Not permanently, but the door is narrower and in a different location than it was three years ago. Entry-level roles in AI-exposed sectors that survived grew 35% since 2019 — but they now require skills previously associated with mid-career benchmarks. IBM's February 2026 announcement to triple US entry-level hiring and Salesforce's 1,000-new-graduate commitment demonstrate that major employers are not uniformly retreating. The NACE Job Outlook 2026 Spring Update also projects a 5.6% increase in college graduate hiring for the Class of 2026 across all sectors. The contraction risk is concentrated in tech-adjacent roles at companies deploying AI at scale; the opportunity is concentrated in AI governance, oversight, and integration roles that depend on human judgment AI cannot yet replicate reliably.
How can entry-level workers compete with AI in their job search right now?
The most direct answer is to stop competing with AI on tasks it handles well and position explicitly around the work it cannot. AI reliably handles structured, repeatable output. It handles ambiguous judgment calls, stakeholder negotiation, and exception-based decision-making poorly — and those are exactly the capabilities the surviving “seniorised” entry-level roles are built around. Apply to roles that list those requirements, even when they look intimidatingly senior. Build one portfolio piece that demonstrates a judgment-based decision under real constraints.

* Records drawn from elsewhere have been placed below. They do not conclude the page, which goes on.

Properties predicted by machine learning for real and hypothetical materials (not first-principles results):

MgZn3Ga2Sb2O12 (R3m) / ML-r2SCAN+U / conduction-band effective mass 0.270 mₑ
amorphous Fe29B49Co16Zr6 / ML-r2SCAN meta-GGA (remark: a learned potential made the glass) / ρ 6.77 g/cc
BeAl5SnPS8 (P-1) / ML-DFT (PBEsol) / formation energy per atom -0.92 eV per atom
P21/c LaTaO4(001) on Pna21 ZnSiN2(010) / ML-r2SCAN+rVV10 with HSE06 band edges / valence band offset E_v(LaTaO4) − E_v(ZnSiN2) -1.04 eV
a-(Ta2O5)0.639(HfO2)0.311(ZrO2)0.049 / ML-r2SCAN with HSE06's shift (remark: a learned potential made the glass; this method failed a lab check) / predicted optical band gap (Tauc) 4.71 eV
In0.5Al0.3125Ga0.1875As/InxGa1−xAs (x = 0.5), coherently strained to (001)-oriented GaAs / ML-HSE06+SOC (remark: this method failed a lab check) / conduction band offset E_c(In0.5Ga0.5As) − E_c(In0.5Al0.3125Ga0.1875As) -0.28 eV
cubic ZrIr3 (100)/tetragonal InGaAs2 (100) [zincblende (110)], lattice match 2 / ML-r2SCAN+rVV10 (remark: this method failed a lab check) / work of separation 3.28 J/m2
Dy4PtTe2S (P2/m) / ML-HSE06 hybrid DFT (remark: 4f levels left out) / predicted bandgap 0.00 eV
Bi2CaGeO6 (R3) / ML-r2SCAN meta-GGA (remark: without LO-TO splitting) / highest-frequency Γ mode without LO–TO splitting 656 cm⁻¹
NbMoNi6 (Pmm2), (110) surface / ML-r2SCAN meta-GGA / workfunction 4.71 eV
Ni(111) on ZnF2(100) (rutile structure) / ML-r2SCAN+rVV10 (remark: this method failed a lab check) / work of separation 0.78 J/m2
LaYTe3 (Cmcm), Mg incorporated on the La sublattice, Δμ at the growth limit of lowest defect ΔH_f / ML-r2SCAN+rVV10 with HSE06 band edges (remark: further charges may be stable) / defect formation energy at mid-gap 0.94 eV
a-(MgO)0.765(Al2O3)0.198(La2O3)0.037 / ML-HSE06 hybrid DFT (remark: a learned potential made the glass) / predicted band gap including tail states 4.69 eV
a-Sb41Te22Se12S25 (at.%) / ML-r2SCAN+rVV10 (remark: a learned potential made the glass) / formation energy -0.11 eV per atom
ordered Ba0.75Ca0.25O (Cmmm), Ba self-interstitial / ML-HSE06 hybrid DFT (remark: further charges may be stable) / charge-state transition level (+1/0) referenced to the VBM 3.37 eV
CaMg2As2 (P-3m1), Ca self-interstitial / ML-HSE06 hybrid DFT (remark: further charges may be stable) / charge-state transition level (+1/0) referenced to the VBM 1.93 eV
Ti3PdO (I4/mcm), (102) facet / ML-r2SCAN meta-GGA / workfunction 3.68 eV
AlAs1−xPx (x = 0.125)/AlxGa1−xAs (x = 0.1875), coherently strained to (110)-oriented GaAs / ML-HSE06+SOC (remark: this method failed a lab check) / valence band offset E_v(AlAs0.875P0.125) − E_v(Al0.1875Ga0.8125As) -0.53 eV
MgScZrInO6 (R3) / ML-HSE06 hybrid DFT / predicted bandgap 5.63 eV
RbKSnS3 (P-1) / ML-HSE06 hybrid DFT / predicted bandgap 3.31 eV
orthorhombic Ta3N5 (023) on a hexagonal MoTe2 (0001) substrate / ML-r2SCAN+rVV10 with HSE06 band edges / valence band offset E_v(Ta3N5) − E_v(MoTe2) -0.66 eV
B7AsO12 (P2_1/c), (100) facet / an ML model of the study of adsorption in HSE06+D4 (starting from r2SCAN's structures) / H adsorption energy (HSE06+D4) 1.26 eV
Lu4Hf6NiPd3Ru5 (Ima2) / ML-r2SCAN meta-GGA / predicted bandgap 0.00 eV
Dy3MnAlS7 (P6_3) / ML-r2SCAN meta-GGA / conduction-band effective mass 2.9 mₑ
Cs2SnI2Cl4 (I4/mmm) / ML-r2SCAN+rVV10 / formation energy per atom -1.58 eV per atom
CoAuO2 (Cmmm), (010) surface / ML-r2SCAN meta-GGA / E_surf 0.67 J/m2
Ni15CoSi8O32 (C2/m) / ML-r2SCAN+U / conduction-band effective mass 12.3 mₑ
alpha-cadmium diphosphide, C incorporated on the P sublattice / ML-HSE06 hybrid DFT (remark: further charges may be stable) / charge-state transition level (0/-1) referenced to the VBM 0.54 eV
HoPt2In (Pnma), neutral Pt vacancy defect, at the Pt-rich extreme / ML-r2SCAN meta-GGA / energy of formation 1.60 eV
InxGa1−xP (x = 0.4375)/AlP, coherently strained to (001)-oriented GaP / ML-HSE06+SOC (remark: this method failed a lab check) / conduction band offset E_c(AlP) − E_c(In0.4375Ga0.5625P) -0.46 eV
In2FeIr5B2 (P4/mbm), (110) facet / an ML model of the study of adsorption in HSE06+D4 (starting from r2SCAN's structures) / S adsorption energy (HSE06+D4) -2.04 eV
La3GdY15LuO30 (C2/c) / ML-HSE06 hybrid DFT / high-frequency dielectric constant ε_∞ 3.61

And use the employer divergence as active leverage: IBM and Salesforce are publicly hiring new graduates as of early 2026, which means credible alternatives exist and can be named in any conversation about a delayed or frozen opportunity.
Disclaimer: This article is for informational and educational purposes only and does not constitute financial, legal, or career advice. All data cited reflects publicly available sources and should be independently verified before making career or financial planning decisions. Research based on publicly available sources current as of June 22, 2026.